This course seeks to convey an understanding of world literature not as a collection of national literary canons created in different linguistic and cultural locations, but as a field of knowledge about literature as a cross-cultural and translingual system of production. Reading a selection of texts, both fictional and non-fictional, we will discuss the concept and practice of world literature: its genealogy and methodology, its scope and purpose, its politics and limitations, in close relation to forces of globalization.
Nineteenth and twentieth century orientalism; cosmopolitanism; globalization; untranslatability
By reading significant theoretical influences on the field, from Johann Wolfgang von Goethe’s to Emily Apter’s works along with primary source texts, we will ask what is lost and who gains when literature transforms into world literature.
1) Demonstrate a critical understanding of the concept and practice of World literature;
2) Comprehend significant literary and political issues such as orientalism, untranslatability and cosmopolitanism.
3) Develop a critical vocabulary to conduct literary analysis and discuss issues pertaining to world literature.
Classroom time comprises of lectures, student presentations and seminar-style discussions.
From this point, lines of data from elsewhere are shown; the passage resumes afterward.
CaMoAs2 (space group P63/mmc) by r2SCAN -> density 5.87 g/cm³, cohesive energy 4.10 eV/atom
delafossite silver indium oxide by r²SCAN+rVV10 -> volume 15 Å³/atom; vs observed: volume = 14.63 Å³/atom (diffraction)
ClIZn (space group #144) by HSE06 -> calculated least direct gap 4.41 eV
Th2N2S (space group P-3m1) by HSE06 -> calculated least direct gap 2.59 eV, density 9.07 g/cm³, energy above competing phases -299 meV/atom; vs observed: density = 9.04 g/cm³ (Ce2O2S type, X-ray density, X-ray diffraction)
BaI3Tl (space group #63) by r²SCAN+rVV10 -> net magnetic moment 0.0 μB/atom
CaCuN (space group #62) by r2SCAN -> calculated band gap 0.0 eV
AlIr2Mg (space group #225) by r2SCAN -> density 12.98 g/cm³, energy above competing phases -13 meV/atom, states at Fermi level 0.23 per eV per atom
CsBr2Cl (space group Pmc21) by HSE06 -> calculated band gap 3.3 eV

Students are expected to have read the “required readings” before attending class.
100% coursework, consisting of:
- Midterm Essay (40%)
- Final Essay (40%)
- Participation (20%)
We will read sections of the following texts:
Apter, Emily, ‘Checkpoints and Sovereign Borders’ (2013)
Cálidás, Sacontalá; or, The fatal ring: an Indian drama (1870)
Conversations of Goethe with Eckermann and Soret (1850)
Kanafani, Ghassan, ‘Returning to Haifa’ (2008)
Moretti, Franco ‘Conjectures on World Literature’ (2000)
Said, Edward, Culture and Imperialism (1993)
Viswanathan, Gauri, Masks of Conquest: Literary Study and British Rule in India (2014)
Additional texts will be provided via Moodle.